Miley Cyrus in a scene from her new music video, "Malibu."
Miley Cyrus in a scene from her new music video, "Malibu." (YouTube)

Ordinarily, when someone gets their life together, congratulations or encouragement of some kind is in order. Amanda Petrusich of The New Yorker seems to think otherwise.

In her article published last week, "Miley Cyrus's Creepy Return To Wholesomeness," Petrusich analyzed Cyrus's new song, "Malibu," which is, in her opinion, "equal parts bohemian and smarmy."

Petrusich did not approve of Cyrus' new direction, mainly because she found that the superstar's decisions in the past were those of a "creative risk-taker" which made her a "figure to root for."

In an interview with Billboard, published the first week of May, Cyrus told the reporter that part of her transformation came from her decision to steer clear of substance abuse. She said, "I'm not doing drugs, I'm not drinking, I'm completely clean right now!
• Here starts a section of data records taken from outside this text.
Relaxed structures: LiIr2AgO6

A uniaxial stress strained LiIr2AgO6 along [11-20]. Positive strain is tensile. The atoms and the rest of the lattice relaxed, so that the only stress is the imposed one.

LiIr2AgO6 (R3), -1% uniaxial strain along [11-20], relaxed in PBEsol (VASP):
10
Lattice="2.6184 -1.519 4.3737 -0.0001 3.0808 4.3888 -2.6184 -1.5189 4.3738" pbc="T T T"
Li 0.005 0.011 3.178
O -1.027 -1.219 5.399
O 1.595 -0.281 5.409
O -0.541 1.553 5.412
Ir -0.001 0.022 6.516
O 0.667 -1.509 7.588
O -1.65 0.208 7.593
O 0.97 1.376 7.597
Ag -0.016 0.032 9.778
Ir -0.001 0.042 13.049

LiIr2AgO6 (R3), +1% uniaxial strain along [11-20], relaxed in PBEsol (VASP):
10
Lattice="2.6713 -1.5338 4.3404 0.0001 3.0312 4.3276 -2.6712 -1.5338 4.3403" pbc="T T T"
Li -0.005 -0.009 3.161
O -0.555 1.508 5.347
O -1.068 -1.255 5.355
O 1.605 -0.297 5.352
Ir 0.001 -0.018 6.45
O 0.68 -1.543 7.521
O -1.671 0.157 7.515
O 1.001 1.323 7.516
Ag 0.013 -0.027 9.683
Ir 0.001 -0.036 12.922

LiIr2AgO6 (R3), +2% uniaxial strain along [11-20], relaxed in PBEsol (VASP):
10
Lattice="2.6977 -1.5398 4.3205 0 3.0112 4.2966 -2.6977 -1.5398 4.3205" pbc="T T T"
Li -0.01 -0.017 3.147
O -1.085 -1.269 5.328
O 1.614 -0.305 5.323
O -0.563 1.49 5.314
Ir 0.002 -0.034 6.414
O 0.685 -1.557 7.484
O -1.683 0.137 7.47
O 1.016 1.301 7.474
Ag 0.023 -0.051 9.631
Ir 0.002 -0.068 12.852

LiIr2AgO6 (R3), +2% uniaxial strain along [11-20], other dimensions held, relaxed in PBEsol (VASP):
10
Lattice="2.6977 -1.527 4.3586 0 3.054 4.3586 -2.6977 -1.527 4.3586" pbc="T T T"
Li 0 0 3.177
O -1.087 -1.242 5.386
O 1.612 -0.286 5.372
O -0.563 1.528 5.379
Ir 0.001 0 6.482
O 0.678 -1.528 7.556
O -1.677 0.192 7.558
O 1.022 1.335 7.555
Ag 0.013 0 9.734
Ir 0.001 0 12.991

Relaxed structures: Co3NiSi8

Hydrostatic pressure was applied to Co3NiSi8. The atoms and the lattice relaxed at each pressure.

Co3NiSi8 (R-3m), at 5 GPa, relaxed in PBE (Quantum ESPRESSO):
{"group": "R-3m", "cell": {"a": 3.759, "c": 36.912}, "sites": [["Co", "3a", 0, 0, 0], ["Co", "6c", 0, 0, 0.2497], ["Ni", "3b", 0, 0, 0.5], ["Si", "6c", 0, 0, 0.0619], ["Si", "6c", 0, 0, 0.1885], ["Si", "6c", 0, 0, 0.3125], ["Si", "6c", 0, 0, 0.4361]]}

Co3NiSi8 (R-3m), at 10 GPa, relaxed in PBE (Quantum ESPRESSO):
{"group": "R-3m", "cell": {"a": 3.73, "c": 36.621}, "sites": [["Co", "3a", 0, 0, 0], ["Co", "6c", 0, 0, 0.2497], ["Ni", "3b", 0, 0, 0.5], ["Si", "6c", 0, 0, 0.062], ["Si", "6c", 0, 0, 0.1885], ["Si", "6c", 0, 0, 0.3125], ["Si", "6c", 0, 0, 0.4361]]}

Co3NiSi8 (R-3m), at 20 GPa, relaxed in PBE (Quantum ESPRESSO):
{"group": "R-3m", "cell": {"a": 3.679, "c": 36.114}, "sites": [["Co", "3a", 0, 0, 0], ["Co", "6c", 0, 0, 0.2497], ["Ni", "3b", 0, 0, 0.5], ["Si", "6c", 0, 0, 0.062], ["Si", "6c", 0, 0, 0.1884], ["Si", "6c", 0, 0, 0.3125], ["Si", "6c", 0, 0, 0.4362]]}
Relaxed point defects in WNa2O4 (Fd-3m)

Each is one defect in a periodic cell, named by the atoms that it adds and removes. Nearby atoms may have rearranged, and its site needn't be the most stable one. Unless it was free, the lattice is the bulk crystal's, which may come from another functional.

One O vacancy (Na24O47W12), relaxed in r2SCAN+U:
83
Lattice="9.0937 4.5468 -4.5468 13.6405 0 -13.6405 13.6405 18.1873 -13.6405" pbc="T T T"
O 34.036 20.415 -29.625
O 31.762 20.643 -27.305
O 29.542 18.309 -27.197
W 28.192 19.137 -26.37
Na 27.316 15.975 -24.956
Na 25.025 18.253 -24.956
O 27.364 18.309 -25.02
O 27.212 11.556 -22.774
O 25.155 13.624 -22.785
O 27.257 20.643 -22.8
Na 22.76 13.722 -22.693
Na 25.061 15.991 -22.705
O 24.929 18.365 -22.577
W 23.924 10.311 -21.548
W 23.896 19.391 -21.549
O 22.885 9.287 -20.521
O 24.953 11.343 -20.515
O 22.862 18.349 -20.521
O 24.937 20.415 -20.526
Na 20.511 9.187 -20.41
Na 22.891 15.994 -20.421
O 20.606 11.567 -20.316
O 22.668 13.651 -20.314
W 21.627 12.616 -19.295
O 22.658 11.586 -18.264
O 20.607 13.651 -18.254
O 22.658 20.614 -18.264
Na 20.483 6.916 -18.157
Na 18.228 13.722 -18.161
O 20.401 18.349 -18.059
O 20.4 9.287 -18.036
O 18.34 11.338 -18.026
Na 20.5 15.994 -18.03
W 19.374 10.311 -16.997
W 19.373 19.391 -17.025
O 18.346 9.273 -15.969
O 20.407 11.343 -15.968
O 18.345 18.365 -15.992
Na 18.242 6.891 -15.856
Na 15.969 9.165 -15.877
Na 18.216 15.991 -15.861
Na 15.965 18.253 -15.897
O 16.096 11.548 -15.774
O 18.137 13.624 -15.767
O 18.105 4.503 -15.731
W 17.076 3.476 -14.695
W 17.115 12.585 -14.737
O 16.061 4.523 -13.66
O 18.148 11.556 -13.709
O 16.071 13.603 -13.707
O 13.728 2.304 -13.553
Na 13.685 4.621 -13.596
Na 15.95 6.926 -13.597
Na 13.691 13.725 -13.59
Na 15.965 15.975 -13.605
O 15.839 9.299 -13.507
O 13.761 11.349 -13.52
W 14.801 10.324 -12.48
O 15.826 11.36 -11.455
O 13.774 9.299 -11.442
Na 13.684 6.926 -11.331
Na 11.404 9.165 -11.312
O 11.535 2.454 -11.222
O 13.621 4.523 -11.22
O 11.507 11.548 -11.185
O 13.574 13.603 -11.21
W 12.586 3.476 -10.205
W 12.544 12.585 -10.166
O 11.55 4.503 -9.176
Na 9.146 4.624 -9.055
Na 11.425 6.891 -9.039
O 9.234 2.24 -8.941
O 11.311 9.273 -8.935
O 9.255 11.338 -8.941
Na 6.874 0.233 -6.767
Na 9.124 6.916 -6.798
O 6.987 2.533 -6.653
O 9.033 4.54 -6.713
W 8.03 3.547 -5.611
O 6.928 4.54 -4.608
Na 4.585 4.624 -4.494
O 4.7 2.24 -4.407
O 2.418 2.454 -2.105

Relaxed structures: RbCuVN2

In RbCuVN2, every V atom was replaced by Ti or Cr. Each began in the structure of RbCuVN2, and the atoms and the lattice relaxed within its symmetry.

RbCuVN2 (P-4m2), spin-polarized, unstable to distortion according to a learned potential, relaxed in PBEsol (GPAW):
{"group": "P-4m2", "cell": {"a": 3.515, "c": 6.405}, "sites": [["Cu", "1d", 0, 0, 0.5], ["N", "2g", 0, 0.5, 0.6435], ["Rb", "1a", 0, 0, 0], ["V", "1c", 0.5, 0.5, 0.5]]}

RbCuTiN2 (P-4m2), unstable to distortion according to a learned potential, relaxed in PBEsol (GPAW):
{"group": "P-4m2", "cell": {"a": 3.572, "c": 6.425}, "sites": [["Cu", "1d", 0, 0, 0.5], ["N", "2g", 0, 0.5, 0.6454], ["Rb", "1a", 0, 0, 0], ["Ti", "1c", 0.5, 0.5, 0.5]]}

That was just something that I wanted to do."

She also explained that she was done with hip-hop for now, mainly because the sexually explicit lyrics typical of the genre were not an accurate representation of how she felt. However, Petrusich decided to interpret this decision in a different light.
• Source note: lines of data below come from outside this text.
Relaxed surfaces of Fe3Pd4 (I4/mmm)

Miller indices refer to the conventional cell with roughly a = 2.7 Å, c = 26.1 Å. A slab's termination, or an adsorbate's site, needn't be the most stable one. Unless it was free, the lattice is the bulk crystal's, which may come from another functional.

A (104) slab (27 Fe and 36 Pd atoms, net moment 99.1 μB), relaxed in r2SCAN with the first 26 atoms held:
63
Lattice="2.7204 0 0 0 28.4285 0 0 0 26.2801" pbc="T T F"
Fe 1.36 16.088 10.91
Pd 0 5.988 11.142
Pd 1.36 24.111 11.289
Pd 0 13.846 11.453
Pd 1.36 3.541 11.601
Fe 0 21.869 11.833
Fe 1.36 11.611 12
Fe 0 1.353 12.166
Pd 1.36 19.681 12.399
Pd 0 9.376 12.546
Pd 1.36 27.54 12.71
Pd 0 17.235 12.857
Fe 1.36 7.134 13.089
Fe 0 25.305 13.256
Fe 1.36 15.047 13.423
Pd 0 4.946 13.655
Pd 1.36 23.069 13.802
Pd 0 12.805 13.967
Pd 1.36 2.5 14.114
Fe 0 20.828 14.346
Fe 1.36 10.57 14.513
Fe 0 0.312 14.68
Pd 1.36 18.64 14.912
Pd 0 8.335 15.059
Pd 1.36 26.499 15.223
Pd 0 16.193 15.37
Fe 0 3.303 7.375
Pd 1.36 1.124 7.707
Fe 1.36 9.13 8.281
Fe 0 27.331 8.371
Pd 0 7.007 8.532
Fe 1.36 17.02 8.645
Pd 1.36 25.125 8.767
Pd 1.36 4.649 9.036
Pd 0 14.848 8.954
Fe 0 22.892 9.443
Fe 0 2.387 9.633
Fe 1.36 12.613 9.608
Pd 1.36 20.761 9.832
Pd 0 10.446 9.986
Pd 1.36 0.155 10.231
Pd 0 18.371 10.294
Fe 1.36 8.156 10.527
Fe 0 26.33 10.687
Fe 1.36 6.109 15.639
Fe 0 24.267 15.844
Fe 1.36 14.005 15.929
Pd 0 3.903 16.142
Pd 1.36 21.973 16.278
Pd 0 11.747 16.488
Pd 1.36 1.46 16.619
Fe 1.36 9.542 16.907
Fe 0 19.733 16.907
Fe 0 27.707 17.166
Pd 1.36 17.576 17.437
Pd 0 7.267 17.577
Pd 0 15.089 17.808
Pd 1.36 25.468 17.776
Fe 1.36 5.031 18.018
Fe 0 23.237 18.122
Pd 0 2.878 18.652
Pd 1.36 21.031 18.771
Pd 1.36 0.363 19.048

Relaxed surfaces of HfTi3C4 (R-3m)

Miller indices refer to the conventional cell with roughly a = 3.1 Å, c = 30.5 Å. A slab's termination, or an adsorbate's site, needn't be the most stable one. Unless it was free, the lattice is the bulk crystal's, which may come from another functional.

A (01-18) slab (20 C, 5 Hf and 15 Ti atoms), relaxed in r2SCAN:
40
Lattice="3.1247 0 0 0 12.4635 0 0 0 23.9407" pbc="T T F"
C 0 2.978 7.446
Hf 1.562 4.659 7.509
C 0 6.296 7.532
Ti 1.562 1.418 7.625
C 0 9.314 7.63
C 0 12.35 7.587
Ti 1.562 7.798 7.712
Ti 1.562 10.822 7.72
C 1.562 1.424 9.702
Hf 0 3.074 9.735
C 1.562 4.703 9.735
Ti 0 6.222 9.788
C 1.562 7.753 9.787
Ti 0 9.285 9.826
C 1.562 10.816 9.793
Ti 0 12.347 9.778
C 0 12.32 11.946
Hf 1.562 1.496 11.97
C 0 3.135 11.995
Ti 1.562 4.666 11.966
C 0 6.195 11.956
Ti 1.562 7.728 11.97
C 0 9.26 11.985
Ti 1.562 10.789 11.974
C 1.562 4.64 14.148
Ti 0 6.171 14.114
C 1.562 1.568 14.239
Ti 0 3.108 14.162
C 1.562 7.702 14.153
Ti 0 9.234 14.152
C 1.562 10.752 14.206
Hf 0 12.381 14.206
Ti 1.562 4.633 16.221
Ti 1.562 7.657 16.229
Ti 1.562 1.574 16.315
C 0 6.141 16.311
C 0 3.105 16.353
C 0 9.16 16.409
Hf 1.562 10.797 16.431
C 0 0.014 16.494

Relaxed structures: Nb2Co2CuAg

Shear strain was applied to Nb2Co2CuAg between [100] and [010]. The strain is the decrease of the right angle between them, in hundredths of a radian. Indices refer to the conventional cell of the ordered crystal (Pmma). Only the atoms relaxed in the strained cells.

Nb2Co2CuAg (Pmma), spin-polarized, unstable to distortion according to a learned potential, relaxed in PBEsol:
{"group": "Pmma", "cell": {"a": 4.981, "b": 4.896, "c": 6.788}, "sites": [["Ag", "2d", 0, 0.5, 0.5], ["Co", "4k", 0.25, 0.2442, 0.7623], ["Cu", "2a", 0, 0, 0], ["Nb", "2e", 0.25, 0, 0.3659], ["Nb", "2f", 0.25, 0.5, 0.0962]]}

Nb2Co2CuAg (Pmma), +1.5% shear strain between [100] and [010], spin-polarized, relaxed in PBEsol:
{"group": "P2/c", "cell": {"a": 4.896, "b": 6.788, "c": 4.982, "beta": 90.86}, "sites": [["Ag", "2d", 0.5, 0, 0], ["Co", "4g", 0.2442, 0.2623, 0.7498], ["Cu", "2c", 0, 0.5, 0], ["Nb", "2e", 0, 0.1342, 0.25], ["Nb", "2f", 0.5, 0.4038, 0.25]]}

Nb2Co2CuAg (Pmma), +3% shear strain between [100] and [010], spin-polarized, relaxed in PBEsol:
{"group": "P2/c", "cell": {"a": 4.896, "b": 6.788, "c": 4.982, "beta": 91.72}, "sites": [["Ag", "2d", 0.5, 0, 0], ["Co", "4g", 0.2442, 0.2624, 0.7497], ["Cu", "2c", 0, 0.5, 0], ["Nb", "2e", 0, 0.1342, 0.25], ["Nb", "2f", 0.5, 0.4034, 0.25]]}

Nb2Co2CuAg (Pmma), +4.5% shear strain between [100] and [010], spin-polarized, relaxed in PBEsol:
{"group": "P2/c", "cell": {"a": 4.897, "b": 6.788, "c": 4.983, "beta": 92.58}, "sites": [["Ag", "2d", 0.5, 0, 0], ["Co", "4g", 0.2443, 0.2624, 0.7497], ["Cu", "2c", 0, 0.5, 0], ["Nb", "2e", 0, 0.1344, 0.25], ["Nb", "2f", 0.5, 0.4028, 0.25]]}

"Cyrus's casual trying-on and discarding of black culture is a function of extraordinary privilege," Petrusich explained. The musician's new style, which seems more of a throwback to her teenage songs than anything particularly groundbreaking, "makes her previous embrace of those genres feel ... sinister," in Petrusich's opinion.

The journalist wanted Miley to return to happier, simpler times, when the artist had broken up with her fiancé, when she was dating a woman and when she stuck her tongue out all the time. Petrusich recalls that in an interview with Cyrus in 2014, she was struck "by how earnest she seemed about everything." The earnestness displayed itself when Cyrus kept pressing the phone to her face and accidentally pushed buttons on the screen because she was so wrapped up in her own opinions.
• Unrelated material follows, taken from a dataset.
Relaxed structures: Ga3AlN4

A uniaxial stress strained Ga3AlN4 along [001]. Positive strain is tensile. Indices refer to the conventional cell of the ordered crystal (Cm). On the hexagonal axes of the simpler crystal in which Al and Ga aren't told apart, [001] is of the type <10-10>. The atoms and the rest of the lattice relaxed, so that the only stress is the imposed one.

Petrusich argued that Cyrus' return to sobriety and traditional values is stereotypical of what the patriarchal society expects of female pop stars. "Now that she is about to be someone's wife, she's settling down, finding a new way to be (or act) virtuous," the journalist criticized.

Even though Cyrus' decisions in the past have not exactly been virtuous or exemplary, so far, it seems as though her attempt to clean up her act, both literally and figuratively, has made her a happier person with goals instead of a mindless pop star known only for her twerking abilities. But Petrusich did not like any signs of maturity, and instead painted Cyrus as a feminist who betrayed her cause. She even ends her article with the regretful statement, "It's hard not to pine for that wagging tongue."

How dare someone embrace traditional values and grow up!